Day 2 Afternoon Session

  • Tutorial: GraphLab 2.0 Authors: Joseph Gonzalez and Yucheng Low
  • Block splitting for Large-Scale Distributed Learning Authors: Neal Parikh
    Machine learning and statistics with very large datasets is now a topic of widespread interest, both in academia and industry. Many such tasks can be posed as convex optimization problems, so algorithms for distributed convex optimization serve as a powerful, general-purpose mechanism for training a wide class of models on datasets too large to process on a single machine. In previous work, it has been shown how to solve such problems in such a way that each machine only looks at either a subset of training examples or a subset of features. In this paper, we extend these algorithms by showing how to split problems by both examples and features simultaneously, which is necessary to deal with datasets that are very large in both dimensions. We present some experiments with these algorithms run on Amazon's Elastic Compute Cloud.
  • Spark: In-Memory Cluster Computing for Iterative and Interactive Applications Authors: Matei Zaharia
    MapReduce and its variants have been highly successful in supporting large-scale data-intensive cluster applications. However, these systems are inefficient for applications that share data among multiple computation stages, including many machine learning algorithms, because they are based on an acyclic data flow model. We present Spark, a new cluster computing framework that extends the data flow model with a set of in-memory storage abstractions to efficiently support these applications. Spark outperforms Hadoop by up to 30x in iterative machine learning algorithms while retaining MapReduce's scalability and fault tolerance. In addition, Spark makes programming jobs easy by integrating into the Scala programming language. Finally, Spark's ability to load a dataset into memory and query it repeatedly makes it especially suitable for interactive analysis of big data. We have modified the Scala interpreter to make it possible to use Spark interactively as a highly responsive data analytics tool. At Berkeley, we have used Spark to implement several large-scale machine learning applications, including a Twitter spam classifier and a real-time automobile traffic estimation system based on expectation maximization. We will present lessons learned from these applications and optimizations we added to Spark as a result.

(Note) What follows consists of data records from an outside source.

Relaxed structures: BaTiN2

One point defect at a time was put into BaTiN2: N vacancy (4-fold site); Ti vacancy; H interstitial. The perfect cell has 32 atoms. Its lattice was held, and the atoms relaxed.

BaTiN2 (P4/nmm), relaxed in r2SCAN+D3(BJ):
{"group": "P4/nmm", "origin": 2, "cell": {"a": 3.972, "c": 7.981}, "sites": [["Ba", "2c", 0.25, 0.25, 0.3318], ["N", "2a", 0.25, 0.75, 0], ["N", "2c", 0.25, 0.25, 0.6937], ["Ti", "2c", 0.25, 0.25, 0.9206]]}

A neutral N vacancy (4-fold site) in BaTiN2 (P4/nmm), 32-atom cell, spin-polarized, relaxed in r2SCAN:
{"group": "I-4m2", "cell": {"a": 7.97, "c": 16.081}, "sites": [["Ba", "8i", 0, 0.2474, 0.3321], ["Ba", "8i", 0, 0.2519, 0.8349], ["N", "2b", 0, 0, 0.5], ["N", "4f", 0, 0.5, 0.0089], ["N", "8g", 0.242, 0.242, 0], ["N", "8i", 0, 0.2484, 0.1551], ["N", "8i", 0, 0.2514, 0.6497], ["Ti", "8i", 0, 0.249, 0.5371], ["Ti", "8i", 0, 0.261, 0.042]]}

A neutral N vacancy (4-fold site) in BaTiN2 (P4/nmm), 32-atom cell, spin-polarized, relaxed in PBEsol:
{"group": "I-4m2", "cell": {"a": 7.911, "c": 15.894}, "sites": [["Ba", "8i", 0, 0.2474, 0.3323], ["Ba", "8i", 0, 0.2523, 0.8346], ["N", "2b", 0, 0, 0.5], ["N", "4f", 0, 0.5, 0.0099], ["N", "8g", 0.2421, 0.2421, 0], ["N", "8i", 0, 0.2478, 0.1561], ["N", "8i", 0, 0.2515, 0.6504], ["Ti", "8i", 0, 0.2492, 0.5365], ["Ti", "8i", 0, 0.2604, 0.0419]]}

A neutral N vacancy (4-fold site) in BaTiN2 (P4/nmm), 32-atom cell, spin-polarized, relaxed in r2SCAN+D3(BJ):
{"group": "I-4m2", "cell": {"a": 7.945, "c": 15.962}, "sites": [["Ba", "8i", 0, 0.2475, 0.3321], ["Ba", "8i", 0, 0.2519, 0.8342], ["N", "2b", 0, 0, 0.5], ["N", "4f", 0, 0.5, 0.0088], ["N", "8g", 0.2422, 0.2422, 0], ["N", "8i", 0, 0.248, 0.1557], ["N", "8i", 0, 0.2514, 0.6505], ["Ti", "8i", 0, 0.2492, 0.5372], ["Ti", "8i", 0, 0.2604, 0.042]]}

A neutral Ti vacancy in BaTiN2 (P4/nmm), 32-atom cell, spin-polarized, relaxed in r2SCAN:
{"group": "I4mm", "cell": {"a": 7.97, "c": 16.081}, "sites": [["Ba", "2a", 0, 0, 0.1603], ["Ba", "2a", 0, 0, 0.6448], ["Ba", "4b", 0, 0.5, 0.1694], ["Ba", "8c", 0.2472, 0.2472, 0.3349], ["N", "2a", 0, 0, 0.311], ["N", "2a", 0, 0, 0.8454], ["N", "4b", 0, 0.5, 0.35], ["N", "8c", 0.2469, 0.2469, 0.1529], ["N", "8d", 0, 0.247, 0.9966], ["N", "8d", 0, 0.2671, 0.5136], ["Ti", "2a", 0, 0, 0.9588], ["Ti", "4b", 0, 0.5, 0.4653], ["Ti", "8c", 0.2491, 0.2491, 0.5395]]}

A neutral Ti vacancy in BaTiN2 (P4/nmm), 32-atom cell, spin-polarized, relaxed in PBEsol (doubtful):
{"group": "I4mm", "cell": {"a": 7.911, "c": 15.894}, "sites": [["Ba", "2a", 0, 0, 0.1612], ["Ba", "2a", 0, 0, 0.6447], ["Ba", "4b", 0, 0.5, 0.1689], ["Ba", "8c", 0.2477, 0.2477, 0.3349], ["N", "2a", 0, 0, 0.3121], ["N", "2a", 0, 0, 0.844], ["N", "4b", 0, 0.5, 0.3484], ["N", "8c", 0.246, 0.246, 0.1539], ["N", "8d", 0, 0.247, 0.9958], ["N", "8d", 0, 0.2673, 0.5147], ["Ti", "2a", 0, 0, 0.9594], ["Ti", "4b", 0, 0.5, 0.4657], ["Ti", "8c", 0.2493, 0.2493, 0.5387]]}

A neutral Ti vacancy in BaTiN2 (P4/nmm), 32-atom cell, spin-polarized, relaxed in r2SCAN+D3(BJ):
{"group": "I4mm", "cell": {"a": 7.945, "c": 15.962}, "sites": [["Ba", "2a", 0, 0, 0.1601], ["Ba", "2a", 0, 0, 0.6472], ["Ba", "4b", 0, 0.5, 0.1697], ["Ba", "8c", 0.2468, 0.2468, 0.3349], ["N", "2a", 0, 0, 0.3117], ["N", "2a", 0, 0, 0.8442], ["N", "4b", 0, 0.5, 0.3491], ["N", "8c", 0.2472, 0.2472, 0.1537], ["N", "8d", 0, 0.2472, 0.9967], ["N", "8d", 0, 0.266, 0.5128], ["Ti", "2a", 0, 0, 0.9584], ["Ti", "4b", 0, 0.5, 0.465], ["Ti", "8c", 0.2488, 0.2488, 0.5395]]}

A neutral H interstitial in BaTiN2 (P4/nmm), 32-atom cell, spin-polarized, relaxed in r2SCAN:
33
Lattice="0 7.9698 0 -7.9698 0 0 3.9849 3.9849 8.0407" pbc="T T T"
N -7.906 0.033 0.006
N -3.928 0.033 0.006
N -7.892 4.017 0.011
N -3.942 4.017 0.011
N -1.932 2.026 0.053
Ti -3.933 2.025 0.639
Ti 0.069 2.025 0.639
Ti -3.919 6.005 0.633
Ti 0.055 6.005 0.633
N -3.953 2.022 2.464
N 0.089 2.022 2.464
N -3.92 6.002 2.453
N 0.056 6.002 2.453
Ba -1.932 7.98 2.584
Ba -5.917 4.041 2.682
Ba -1.932 3.988 2.69
Ba -5.917 7.992 2.679
H -1.932 8.891 5.087
Ba -3.936 6.005 5.395
Ba 0.072 6.005 5.395
Ba -4.049 10.074 5.423
Ba 0.185 10.074 5.423
N -1.932 7.967 5.515
N -1.932 3.961 5.592
N 2.053 4.055 5.606
N 2.053 7.983 5.619
Ti -1.932 4.006 7.417
Ti 2.053 4.044 7.445
Ti 2.053 7.994 7.444
Ti -1.932 8.015 7.487
N -1.932 6.034 7.98
N -1.932 9.966 8.037
N 2.053 10.002 8.024

A neutral H interstitial in BaTiN2 (P4/nmm), 32-atom cell, spin-polarized, relaxed in PBEsol:
33
Lattice="0 7.9115 0 -7.9115 0 0 3.9557 3.9557 7.9469" pbc="T T T"
N -7.849 0.032 0.005
N -3.898 0.032 0.005
N -7.836 3.987 0.012
N -3.911 3.987 0.012
N -5.874 5.939 0.012
N -1.918 2.01 0.07
Ti -3.906 2.009 0.626
Ti 0.07 2.009 0.626
Ti -3.888 5.96 0.62
Ti 0.053 5.96 0.62
N -3.884 5.957 2.439
N 0.048 5.957 2.439
N -3.932 2.006 2.45
N 0.096 2.006 2.45
Ba -1.918 7.927 2.554
Ba -5.874 4.016 2.651
Ba -1.918 3.955 2.665
Ba -5.874 7.929 2.652
H -1.918 8.861 5.015
Ba -3.902 5.96 5.328
Ba 0.066 5.96 5.328
N -1.918 7.921 5.44
Ba -4.027 9.998 5.362
Ba 0.191 9.998 5.362
N -1.918 3.913 5.512
N 2.038 4.035 5.526
N 2.038 7.909 5.541
Ti -1.918 3.971 7.337
Ti 2.038 4.016 7.363
Ti 2.038 7.931 7.365
Ti -1.918 7.957 7.401
N -1.918 5.987 7.871
N 2.038 9.93 7.914

A neutral H interstitial in BaTiN2 (P4/nmm), 32-atom cell, spin-polarized, relaxed in r2SCAN+D3(BJ):
33
Lattice="0 7.9446 0 -7.9446 0 0 3.9723 3.9723 7.9812" pbc="T T T"
N -7.881 0.033 0.007
N -3.915 0.033 0.007
N -7.868 4.004 0.011
N -3.929 4.004 0.011
N -5.898 5.962 0
N -1.926 2.02 0.058
Ti -3.921 2.018 0.637
Ti 0.069 2.018 0.637
Ti -3.906 5.986 0.629
Ti 0.054 5.986 0.629
N -3.905 5.982 2.447
N 0.053 5.982 2.447
N -3.942 2.015 2.46
N 0.09 2.015 2.46
Ba -1.926 7.956 2.572
Ba -5.898 4.03 2.665
Ba -1.926 3.975 2.676
Ba -5.898 7.965 2.665
H -1.926 8.878 5.052
Ba -3.921 5.985 5.348
Ba 0.069 5.985 5.348
Ba -4.038 10.04 5.372
Ba 0.186 10.04 5.372
N -1.926 3.943 5.538
N -1.926 7.948 5.463
N 2.046 4.047 5.553
N 2.046 7.953 5.565
Ti -1.926 3.991 7.361
Ti 2.046 4.032 7.388
Ti -1.926 7.99 7.43
Ti 2.046 7.967 7.388
N -1.926 6.014 7.918
N 2.046 9.97 7.961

  • Machine Learning and Hadoop Authors: Jeff Hammerbacher
    We'll review common use cases for machine learning and advanced analytics found in our customer base at Cloudera and ways in which Apache Hadoop supports these use cases. We'll then discuss upcoming developments for Apache Hadoop that will enable new classes of applications to be supported by the system.

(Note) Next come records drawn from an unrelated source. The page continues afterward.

Relaxed structures: Pb3SnS4

Superlattices of Pb3SnS4 and Pb3SnSe4 were built with (001) interfaces. Each has n planes of S and then n of Se, and n was varied. Each stands free: its atoms and lattice relaxed, so the two kinds of layer share one in-plane lattice. The two pure crystals are given unstrained, in the same structure.

Pb3SnS4 (Pmm2), relaxed in r2SCAN (VASP):
{"group": "Pmm2", "cell": {"a": 4.195, "b": 8.384, "c": 6.026}, "sites": [["Pb", "1d", 0.5, 0.5, 0.2612], ["Pb", "2g", 0, 0.2497, 0.7456], ["S", "1c", 0.5, 0, 0.7008], ["S", "1d", 0.5, 0.5, 0.7413], ["S", "2g", 0, 0.2461, 0.2691], ["Sn", "1c", 0.5, 0, 0.2674]]}

Pb3SnS4 (Pmm2), relaxed in PBEsol (VASP):
{"group": "Pmm2", "cell": {"a": 4.137, "b": 8.278, "c": 5.899}, "sites": [["Pb", "1d", 0.5, 0.5, 0.2567], ["Pb", "2g", 0, 0.2493, 0.7536], ["S", "1c", 0.5, 0, 0.7225], ["S", "1d", 0.5, 0.5, 0.7443], ["S", "2g", 0, 0.2438, 0.2532], ["Sn", "1c", 0.5, 0, 0.263]]}

Pb3SnS4 (Pmm2), relaxed in WC (SIESTA):
{"group": "Pmm2", "cell": {"a": 4.164, "b": 8.332, "c": 5.924}, "sites": [["Pb", "1d", 0.5, 0.5, 0.2535], ["Pb", "2g", 0, 0.2492, 0.7531], ["S", "1c", 0.5, 0, 0.7283], ["S", "1d", 0.5, 0.5, 0.7464], ["S", "2g", 0, 0.2437, 0.2536], ["Sn", "1c", 0.5, 0, 0.2583]]}

Pb3SnSe2S2 (Pmm2), 1 + 1 superlattice, unstable to distortion according to a learned potential, relaxed in r2SCAN (VASP):
{"group": "Pmm2", "cell": {"a": 4.271, "b": 8.54, "c": 6.121}, "sites": [["Pb", "1d", 0.5, 0.5, 0.2593], ["Pb", "2g", 0, 0.2491, 0.7726], ["S", "2g", 0, 0.2449, 0.2383], ["Se", "1c", 0.5, 0, 0.7158], ["Se", "1d", 0.5, 0.5, 0.7421], ["Sn", "1c", 0.5, 0, 0.2611]]}

Pb3SnSe2S2 (Pmm2), 1 + 1 superlattice, unstable to distortion according to a learned potential, relaxed in PBEsol (VASP):
{"group": "Pmm2", "cell": {"a": 4.214, "b": 8.433, "c": 5.997}, "sites": [["Pb", "1d", 0.5, 0.5, 0.2538], ["Pb", "2g", 0, 0.2491, 0.7626], ["S", "2g", 0, 0.2434, 0.2439], ["Se", "1c", 0.5, 0, 0.7342], ["Se", "1d", 0.5, 0.5, 0.7444], ["Sn", "1c", 0.5, 0, 0.2545]]}

Pb3SnSe2S2 (Pmm2), 2 + 2 superlattice, relaxed in r2SCAN (VASP):
{"group": "Pmm2", "cell": {"a": 4.273, "b": 8.543, "c": 12.177}, "sites": [["Pb", "1c", 0.5, 0, 0.1244], ["Pb", "1c", 0.5, 0, 0.6356], ["Pb", "2g", 0, 0.25, 0.3718], ["Pb", "2g", 0, 0.2505, 0.8808], ["S", "1c", 0.5, 0, 0.8737], ["S", "1d", 0.5, 0.5, 0.8587], ["S", "2g", 0, 0.2544, 0.1253], ["Se", "1c", 0.5, 0, 0.3704], ["Se", "1d", 0.5, 0.5, 0.3564], ["Se", "2g", 0, 0.2551, 0.6282], ["Sn", "1d", 0.5, 0.5, 0.1285], ["Sn", "1d", 0.5, 0.5, 0.64]]}

Pb3SnSe2S2 (Pmm2), 2 + 2 superlattice, relaxed in PBEsol (VASP):
{"group": "Pmm2", "cell": {"a": 4.212, "b": 8.43, "c": 11.982}, "sites": [["Pb", "1c", 0.5, 0, 0.123], ["Pb", "1c", 0.5, 0, 0.6339], ["Pb", "2g", 0, 0.2506, 0.3719], ["Pb", "2g", 0, 0.2506, 0.8817], ["S", "1c", 0.5, 0, 0.8744], ["S", "1d", 0.5, 0.5, 0.8664], ["S", "2g", 0, 0.2562, 0.123], ["Se", "1c", 0.5, 0, 0.3715], ["Se", "1d", 0.5, 0.5, 0.3639], ["Se", "2g", 0, 0.2563, 0.6253], ["Sn", "1d", 0.5, 0.5, 0.1255], ["Sn", "1d", 0.5, 0.5, 0.6377]]}

Pb3SnSe2S2 (Pmm2), 2 + 2 superlattice, relaxed in WC (SIESTA):
{"group": "Pmm2", "cell": {"a": 4.24, "b": 8.497, "c": 12.043}, "sites": [["Pb", "1c", 0.5, 0, 0.1221], ["Pb", "1c", 0.5, 0, 0.6326], ["Pb", "2g", 0, 0.2507, 0.881], ["Pb", "2g", 0, 0.2507, 0.3706], ["S", "1c", 0.5, 0, 0.8759], ["S", "1d", 0.5, 0.5, 0.8707], ["S", "2g", 0, 0.2564, 0.1229], ["Se", "1c", 0.5, 0, 0.3737], ["Se", "1d", 0.5, 0.5, 0.3682], ["Se", "2g", 0, 0.2562, 0.6248], ["Sn", "1d", 0.5, 0.5, 0.123], ["Sn", "1d", 0.5, 0.5, 0.6352]]}

Pb3SnSe4 (Pmm2), relaxed in r2SCAN (VASP):
{"group": "Pmm2", "cell": {"a": 4.338, "b": 8.676, "c": 6.204}, "sites": [["Pb", "1d", 0.5, 0.5, 0.262], ["Pb", "2g", 0, 0.2497, 0.7607], ["Se", "1c", 0.5, 0, 0.7201], ["Se", "1d", 0.5, 0.5, 0.7423], ["Se", "2g", 0, 0.2449, 0.2429], ["Sn", "1c", 0.5, 0, 0.2685]]}

Pb3SnSe4 (Pmm2), relaxed in PBEsol (VASP):
{"group": "Pmm2", "cell": {"a": 4.278, "b": 8.563, "c": 6.09}, "sites": [["Pb", "1d", 0.5, 0.5, 0.2548], ["Pb", "2g", 0, 0.2494, 0.754], ["Se", "1c", 0.5, 0, 0.7351], ["Se", "1d", 0.5, 0.5, 0.7455], ["Se", "2g", 0, 0.2437, 0.2481], ["Sn", "1c", 0.5, 0, 0.2604]]}

Pb3SnSe4 (Pmm2), relaxed in WC (SIESTA):
{"group": "Pmm2", "cell": {"a": 4.311, "b": 8.631, "c": 6.129}, "sites": [["Pb", "1d", 0.5, 0.5, 0.2541], ["Pb", "2g", 0, 0.2495, 0.7537], ["Se", "1c", 0.5, 0, 0.7393], ["Se", "1d", 0.5, 0.5, 0.7481], ["Se", "2g", 0, 0.2441, 0.2471], ["Sn", "1c", 0.5, 0, 0.2568]]}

  • Large-Scale Matrix Factorization with Distributed Stochastic Gradient Descent Authors: Rainer Gemulla
    We provide a novel algorithm to approximately factor large matrices with millions of rows, millions of columns, and billions of nonzero elements. Our approach rests on stochastic gradient descent (SGD), an iterative stochastic optimization algorithm. Based on a novel ``stratified'' variant of SGD, we obtain a new matrix-factorization algorithm, called DSGD, that can be fully distributed and run on web-scale datasets using, e.g., MapReduce. DSGD can handle a wide variety of matrix factorizations and has good scalability properties.
  • Graphlab 2: The Challenges of Large Scale Computation on Natural Graphs Authors: Carlos Guestrin
    Two years ago we introduced GraphLab to address the critical need for a high-level abstraction for large-scale graph structured computation in machine learning. Since then, we have implemented the abstraction on multicore and cloud systems, evaluated its performance on a wide range of applications, developed new ML algorithms, and fostered a growing community of users. Along the way, we have identified new challenges to the abstraction, our implementation, and the important task of fostering a community around a research project. However, one of the most interesting and important challenges we have encountered is large-scale distributed computation on natural power law graphs. To address the unique challenges posed by natural graphs, we introduce GraphLab 2, a fundamental redesign of the GraphLab abstraction which provides a much richer computational framework. In this talk, we will describe the GraphLab 2 abstraction in the context of recent progress in graph computation frameworks (e.g., Pregel/Giraph). We will review some of the special challenges associated with distributed computation on large natural graphs and demonstrate how GraphLab 2 addresses these challenges. Finally, we will conclude with some preliminary results from GraphLab 2 as well as a live demo. This talk represents joint work with Yucheng Low, Joseph Gonzalez, Aapo Kyrola, Danny Bickson, Alex Smola, and Joseph Hellerstein.